ADAMS: My Reflections on Reconciliation in Canada

In 2025, reconciliation remains a broken promise while Indigenous communities still fight for basic human rights.

ADAMS: My Reflections on Reconciliation in Canada
Two orange signs on a grassy lawn reading "Every Child Matters" with white feathers, in front of a large, dark sculpture and modern campus buildings at Durham College. Image credit: Will Adams

When so little has materially changed in the lives of Canada's Indigenous peoples, it is difficult to believe that our country is truly on a path to reconciliation. The legacy of colonialism is an ongoing reality, embedded in the systems and structures that continue to marginalize communities in the year 2025. A lack of access to safe, affordable water on reserves remains one of the most glaring examples. Former Prime Minister Justin Trudeau promised to end all boil-water advisories on reserves by 2021. That deadline has long since passed, and as of today, dozens of communities remain under long-term advisories. The fact that in 2025, people are still deprived of such a basic human right is unconscionable.

I say this not as an Indigenous MP or community leader, but as a Canadian whose own family history brushes against this story.

My father's grandmother was Indigenous, though she died long before I was born, and I never learned which nation or community she belonged to. I am technically still eligible for Indian status, though I have made the conscious decision not to pursue it. That choice feels small compared to the enormous struggles Indigenous peoples face every day, but it is a reminder of how tangled the legacy of colonialism is in this country, even for families like mine.

I was fourteen years old when I first saw the news about the mass grave discovered near the former Kamloops Indian Residential School. Like many Canadians my age, I had been taught about residential schools in elementary school, but we got the sanitized version. No graves. No children who never came home. When I saw the images and heard the truth, I felt a sickness in my stomach I had never experienced before.

My sophomore year of high school began in the fall of 2021, the first year Orange Shirt Day was formally recognized as the National Day for Truth and Reconciliation. That September, my English teacher showed us the animated film adaptation of Secret Path, Gord Downie's haunting tribute to Chanie Wenjack, a 12-year-old Anishinaabe boy who escaped from a residential school only to die alone from hypothermia in the forest decades ago. I've always admired Downie's artistry, but that day, as I watched Chanie's story, I broke down. Tears streamed across my desk, my face swollen and red.

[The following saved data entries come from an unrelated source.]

Computed values

Compound; System; Functional; Remark; Result
polar Pca2₁ phase of HfO2 with 6.25 cat.% Ti; (001) film, -1% biaxial strain, one Hf30Ti2O64 SQS; DFT (LDA); not checked against measurements; "mean strain-clamped static permittivity, electronic plus ionic 21.9; static dielectric constant perpendicular to the film plane at constant strain 21.7; direction-averaged optical permittivity 5.32; clamped static relative permittivity along a (long axis) 19.7; static dielectric constant along b at fixed strain 24.2; static k value along the polar c axis at fixed strain 21.7"
vacancy-compensated Sr-doped Pca2₁ HfO2, Sr on 3.12% of cation sites and vacancies on 1.56% of O sites; (001) film, +2% biaxial strain, one Hf31SrO63 SQS; r2SCAN+rVV10; not checked against measurements; "mean strain-clamped static permittivity, electronic plus ionic 23.6; static dielectric constant perpendicular to the film plane at constant strain 24.3; direction-averaged optical permittivity 4.66; clamped static relative permittivity along a (long axis) 20.4; static dielectric constant along b at fixed strain 26.0; static k value along the polar c axis at fixed strain 24.3"
polar orthorhombic (Pca2_1) ZrO2, Y on 12.5% of cation sites, Ge on 6.25% of cation sites, compensating O vacancies on 3.12% of O sites; zero stress, one Zr26Y4Ge2O62 special quasirandom structure (SQS); DFT-r2SCAN; the polar phase is strongly distorted; "mean strain-clamped static permittivity, electronic plus ionic 29.7; clamped static relative permittivity along a (long axis) 21.8; static dielectric constant along b at fixed strain 27.6; static k value along the polar c axis at fixed strain 39.8"
tetragonal (P42/nmc) HfO2 co-doped with 6.25 at.% Mg and 12.5 at.% Ta (cation basis); zero stress, one Hf26Ta4Mg2O64 special quasirandom structure (SQS); DFT-HSE06; "the same calculation in r2SCAN+rVV10 missed its lab check; the tetragonal cell is distorted, and is tetragonal only on average; functionals disagree widely"; "mean strain-clamped static permittivity, electronic plus ionic 27.4; lowest principal low-frequency permittivity at constant strain, electronic plus ionic 19.0; middle principal static relative permittivity at fixed strain 30.1; maximum principal static dielectric constant, strain-clamped 33.1"
polar orthorhombic (Pca21) ZrO2 with In on 12.5% of the cation sites and Ta on 12.5% of the cation sites; stress-free, one quasi-random Zr24In4Ta4O64 cell; DFT-PBEsol; -; "mean strain-clamped static permittivity, electronic plus ionic 26.7; clamped static relative permittivity along a (long axis) 23.0; static dielectric constant along b at fixed strain 29.3; static k value along the polar c axis at fixed strain 27.7"
tetragonal (P42/nmc) HfO2 with Cr on 18.8% of the cation sites and compensating vacancies on 4.69% of the O sites; stress-free, one quasi-random Hf26Cr6O61 cell; DFT (LDA); "the same calculation in r2SCAN+rVV10 missed its lab check; the tetragonal cell is distorted, and is tetragonal only on average"; "mean strain-clamped static permittivity, electronic plus ionic 30.3; lowest principal low-frequency permittivity at constant strain, electronic plus ionic 19.1; middle principal static relative permittivity at fixed strain 30.6; maximum principal static dielectric constant, strain-clamped 41.1"
P42/nmc tetragonal Hf0.5Zr0.5O2 containing 3.12% carbon on the metal sites; zero stress, one Zr16Hf15CO64 special quasirandom structure (SQS); DFT-PBEsol; "the same calculation in r2SCAN+rVV10 missed its lab check; the tetragonal cell is distorted, and is tetragonal only on average"; "mean strain-clamped static permittivity, electronic plus ionic 36.0; lowest principal low-frequency permittivity at constant strain, electronic plus ionic 21.7; middle principal static relative permittivity at fixed strain 38.7; maximum principal static dielectric constant, strain-clamped 47.5"
polar orthorhombic (Pca21) ZrO2 with Tb on 6.25% of the cation sites and compensating vacancies on 1.56% of the O sites; stress-free, one quasi-random Zr30Tb2O63 cell; DFT-r2SCAN; -; "mean strain-clamped static permittivity, electronic plus ionic 26.9; clamped static relative permittivity along a (long axis) 21.7; static dielectric constant along b at fixed strain 27.8; static k value along the polar c axis at fixed strain 31.2"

I don't often cry in public, but the weight of that history, delivered so plainly, cut through me.

Every September 30th, my mind goes back to Chanie Wenjack, to Kamloops, to the thousands of children whose lives were stolen by institutions designed not to educate them but to erase them. It is a wound that cannot simply be papered over with slogans and ceremonies.

I find it intolerable when I see parents complain online that their children are being “forced” into white guilt by learning the truth about residential schools. Their faux outrage is grotesque. Boo hoo, your child had to learn that kids their own age were beaten, starved, and in many cases killed, by a government that carried out a cultural genocide in their name. That is a part of history. To pretend otherwise is to perpetuate denial, which is becoming disturbingly mainstream.

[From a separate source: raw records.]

First-principles data

Calculations on the gas-phase electron-impact dissociative ionization NbO + e⁻ → O⁺ + Nb + 2e⁻ with B2GP-PLYP-D3(BJ)//ωB97X-D3(BJ) (remark: not checked against measurements) yield a thermodynamic threshold (T = 0 K) of 21.45 eV.
With r2SCAN on r2SCAN+rVV10 geometries, we obtain for a surface Mo atom (bonded to 10 Mo, and to Cl of the adsorbate; level with the adsorbate-free surface's top heavy atom; one of 4 alike) beside intact adsorbed HfCp2Cl2 on clean Mo(110) surface (surface coverage 0.89 nm⁻²) (remark: at best metastable, as a reacted form is lower) a net Bader charge of the molybdenum atom in the ground state of 0.01 e and a Bader charge on Mo in the core-hole state, including the charge of the hole of -0.41 e.
With r2SCAN+rVV10, we obtain for atomic N adsorbed on fluorinated α-Al2O3(0001), with 15.3 bridging F per nm² (coverage of 0.73 nm⁻²) (remark: not checked against measurements) an E$_{ad}$ (negative values indicate attraction to the surface) of -0.07 eV and an adsorption energy relative to ½ N$_{2}$ of 4.73 eV.
With rev-vdW-DF2//r2SCAN+rVV10, we obtain for the reaction O-H* + GeH4 → O-GeH3* + H2 on amorphous SiO2 with 4.1 OH per nm² (1.45 nm² cell) (remark: not checked against measurements; one patch of a glass that a learned potential made; the slab has a lower form) a reaction energy to the adsorbed products, relative to the separated reactants of -0.24 eV, a reaction energy from the separated reactants to the separated products of -0.19 eV and a desorption energy of the gaseous by-product of 0.05 eV.
Calculations on the gas-phase ion-pair formation e⁻ + MoO2(OMe)2 → MoO2(OMe)⁻ + OCH3⁺ (rearranged) + e⁻ with B2GP-PLYP-D3(BJ)//ωB97X-D3(BJ) (remark: not checked against measurements) yield a thermodynamic threshold (T = 0 K) of 9.76 eV.
Calculations on the reaction N-H* + HfCl4 → N-HfCl3* + HCl at a full inhibitor layer of 1,2-ethanedithiol (bound by ethanedithiol + NH2* → C2H5S2* + NH3; 3.4 per nm²) on amorphous Si$_{3}$N$_{4}$ surface with 4.3 NH$_{2}$ nm⁻² and 4.3 NH nm⁻² (in-plane cell area 1.16 nm², pressure of the gas 10 Pa) with transition-state theory on ωB97M-V//r2SCAN+rVV10 (remark: not checked against measurements; from a constrained structure, not a true saddle; its edge-sharing tetrahedra may be unusually reactive; one patch of a glass that a learned potential made; the reference layer relaxed to a lower form; the slab has a lower form; with estimated vibrations) yield a log10 of the rate constant from the adsorbed state in s⁻¹ at 250 °C of -7.6.
Calculations on the gas-phase reaction SiMe2(NMe2)2 + H2O → SiMe(NMe2)2(OH) + CH4 with transition-state theory on ωB97M(2)//PBE0-D3(BJ) (remark: not checked against measurements; the barrier from the reactants' complex may be much higher) yield a log10(k′/s⁻¹), with k′ the pseudo-first-order rate constant at 100 Pa co-reactant and 200 °C of -20.1, a log10(k′/s⁻¹), with k′ the pseudo-first-order rate constant at 100 Pa co-reactant and 300 °C of -16.3 and a log10(k′/s⁻¹), with k′ the pseudo-first-order rate constant at 100 Pa co-reactant and 400 °C of -13.6.
Calculations on a pair of neutral Cu and Re atoms in vacuum (lowest-energy state found, zero impact parameter, as a function of c.m. collision energy) with scalar-relativistic ωB97M-V (remark: not checked against measurements) yield a minimum interatomic separation R$_{min}$ in a collision at 300 eV of 0.863 Å, a minimum interatomic separation R$_{min}$ in a collision at 1000 eV of 0.652 Å and a minimum interatomic separation R$_{min}$ in a collision at 3000 eV of 0.4779 Å.
Calculations on the aqueous cleavage of the Si-H bond of Si(SiH3)(CH3)(OH)-H (a cluster model of silicon with carbon) by F⁻ (3 added explicit waters, c(etchant) = 1 mol/L, along the associative path) with DLPNO-CCSD(T)/CBS//B3LYP-D4 plus ωB97M-V/SMD solvation (remark: this method missed its lab check; in ωB97M-V/SMD it lies below a neighboring minimum, so is no barrier from that side) yield a Gibbs free energy of the first transition state (Si-F bond formation) relative to the separated reactants at 25 °C of 48.8 kJ/mol and a G$_{rel}$ of the 3rd TS (H transfer, T = 25 °C, zero at separated reactants) of 72.8 kJ/mol.
With RPBE//r2SCAN+rVV10, we obtain for the etch step *In + *OH + HF(g) + NH3(g) → *In-F + H2O(g) + NH3(g) (HF turning OH into H2O, with NH3 as the proton's relay, with its F going to In) on amorphous InGaZnO$_{4}$ with an OH coverage of 6.9 nm⁻² (1.16 nm² supercell) (remark: not checked against measurements; one patch of a glass that a learned potential made; the surface is metastable, as it has a lower form) an E$_{ads}$ of both molecules together before reaction (negative if bound) of -0.90 eV, an E$_{rxn}$ at the best site found, isolated reactants to isolated products of -0.70 eV and a ΔE$_{rxn}$ (separated reactants → adsorbed products, before desorption) of -0.84 eV.
With LDA on r2SCAN+rVV10 geometries, we obtain for a T-phase (P42/nmc) HfO$_{2}$ (100) film with 8 layers of metal ions and vacuum on both sides (Miller indices referred to a 3.6 × 3.6 × 5.2 Å cell, 1 NH$_{3}$ adsorbed per 37 Å² surface cell on each side) (remark: not checked against measurements; it may have no barrier to the lower form; sensitive to the arrangement of H; only metastable) an abs. face-to-face vacuum-level offset of 0.00 eV.
With BEEF-vdW on rescaled rev-vdW-DF2 geometries, we obtain for As-doped stepped Ru(10-15) (one dopant atom on the Ru site 3.9 Å below the surface) (remark: the same calculation in rev-vdW-DF2 missed its lab check on pure metals) a formation energy of substitutional As at the Ru site relative to AsH$_{3}$(g) − 3/2 H$_{2}$(g) and Ru(s) of 0.04 eV.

And what of our leaders? Too many treat reconciliation as an annual performance. They wear orange shirts, post solemn words, and then retreat back to business as usual. The “Carney era” of politics is an era where reconciliation has been pushed to the sidelines. With laws like Bill C-5, Indigenous peoples have been written out of the national discussion altogether, and the political aristocracy barely blinked.

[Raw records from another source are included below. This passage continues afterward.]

DFT results

1. amorphous HfO2 surface with an OH density of 6.7 nm⁻², reaction C6H11* + H2 → C6H12 + H* at a full inhibitor layer of 3-hexyne (bound by hexyne + H* → C6H11*; 2.5 per nm²), 1.19 nm² supercell, gas pressure 10 Pa: transition-state theory on rev-vdW-DF2//r2SCAN+rVV10 (remark: r2SCAN+rVV10 missed its lab check on layers' densities and losses; a higher saddle may lie on the way; one patch of a glass that a learned potential made; with estimated vibrations) log10 of the site-normalised net rate (s⁻¹) at 150 °C, parallel reactions not considered -30.8, log10 of the site-normalised net rate (s⁻¹) at 250 °C, parallel reactions not considered -24.4, log10 of the site-normalised net rate (s⁻¹) at 350 °C, parallel reactions not considered -20.0, log10 of the site-normalised net rate (s⁻¹) at 450 °C, parallel reactions not considered -16.8
2. methyl-terminated amorphous SiO2 with residual OH (2.8 Si-CH3 and 1.4 OH per nm²), a model of SiOCH, reaction O-H* + hexyne → O-(hexyne·H)* (hexyne = 3-hexyne), 1.45 nm² supercell, gas pressure 10 Pa: transition-state theory on optB88-vdW//r2SCAN+rVV10 (remark: r2SCAN+rVV10 missed its lab check on sticking probabilities; one patch of a glass that a learned potential made; the slab may have a lower form) log10 of the site-normalised net rate (s⁻¹) at 150 °C, parallel reactions not considered -11.9, log10 of the site-normalised net rate (s⁻¹) at 250 °C, parallel reactions not considered -9.8, log10 of the site-normalised net rate (s⁻¹) at 350 °C, parallel reactions not considered -8.4, log10 of the site-normalised net rate (s⁻¹) at 450 °C, parallel reactions not considered -7.3
3. bare Ru(0001), reaction [C2H5O]* + Hf(OtBu)4 → OtBu* + [C2H5O]Hf(OtBu)3 (Hf(OtBu)4 = tetrakis(tert-butoxo)hafnium) at a full inhibitor layer of ethanol (bound by EtOH → C2H5O* + ½ H2; 5.7 per nm²), 1.57 nm² cell, gas at 10 Pa: transition-state theory on r2SCAN+rVV10 (remark: not checked against measurements; from a constrained structure, not a true saddle; the final products' energy is unknown; with estimated vibrations) log10 of the site-normalised net rate (s⁻¹) at 150 °C, parallel reactions not considered -41.4, log10 of the site-normalised net rate (s⁻¹) at 250 °C, parallel reactions not considered -34.5, log10 of the site-normalised net rate (s⁻¹) at 350 °C, parallel reactions not considered -29.8
4. amorphous Al2O3 with 7.2 OH per nm², reaction O-H* + SiMe3(NEt2) → O-SiMe3* + HNEt2 (SiMe3(NEt2) = (diethylamino)trimethylsilane), 1.11 nm² cell, gas at 10 Pa: transition-state theory on rev-vdW-DF2//r2SCAN+rVV10 (remark: this method missed its lab check on sticking probabilities; one patch of a glass that a learned potential made; the slab has a lower form) log10 of the site-normalised net rate (s⁻¹) at 150 °C, parallel reactions not considered -4.1, log10 of the site-normalised net rate (s⁻¹) at 250 °C, parallel reactions not considered -4.0, log10 of the site-normalised net rate (s⁻¹) at 350 °C, parallel reactions not considered -4.0, log10 of the site-normalised net rate (s⁻¹) at 450 °C, parallel reactions not considered -3.9
5. non-crystalline Si3N4 with 4.3 surface NH2 and 4.3 surface NH per square nanometer, reaction N-H* + Ru(tmm)(CO)3 → N-Ru(CO)3(tmm·H)* (Ru(tmm)(CO)3 = tricarbonyl(trimethylenemethane)ruthenium) at a full inhibitor layer of methanesulfonic acid (bound by MeSO3H + NH2* → CH3SO3* + NH3; 3.4 per nm²), less one molecule per cell,, 1.16 nm² supercell, gas pressure 10 Pa: transition-state theory on HSE06-D3(BJ)//r2SCAN+rVV10 (remark: not checked against measurements; its edge-sharing tetrahedra may be unusually reactive; one patch of a glass that a learned potential made; the product can fall back, so it assumes a further step that takes 1 s; the slab has a lower form; with estimated vibrations) log10 of the site-normalised net rate (s⁻¹) at 150 °C, parallel reactions not considered -21.9, log10 of the site-normalised net rate (s⁻¹) at 250 °C, parallel reactions not considered -20.3, log10 of the site-normalised net rate (s⁻¹) at 350 °C, parallel reactions not considered -19.2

Reconciliation was supposed to mean more than this. The Truth and Reconciliation Commission gave us 94 Calls to Action in 2015, a roadmap toward something better. Nearly a decade later, fewer than 15 have been fully implemented. The ones that have are mostly symbolic. The hard work; addressing health care, child welfare, justice, education, is still sitting untouched. And while politicians drag their feet, people suffer.

It is not enough to mark Orange Shirt Day with platitudes. It is not enough to “honour the children” with hashtags and commemorative pins. Reconciliation requires dismantling the systems that continue to harm Indigenous peoples. It requires governments to face the truth, not just when headlines make it impossible to ignore, but consistently, with honesty and urgency.

For me, Orange Shirt Day is not a holiday. It is a grim reminder of what Canada owes, of what we have failed to do, and of the lives cut short by a system built on cruelty. It is also a reminder of the choice in front of us. We can continue down the path of denial, performative gestures, and broken promises. Or we can take the harder road: the one that requires real work, real sacrifice, and real change.

The future of this country will be defined by the path we choose. Reconciliation is not a gift. It is not charity. It is justice, long overdue.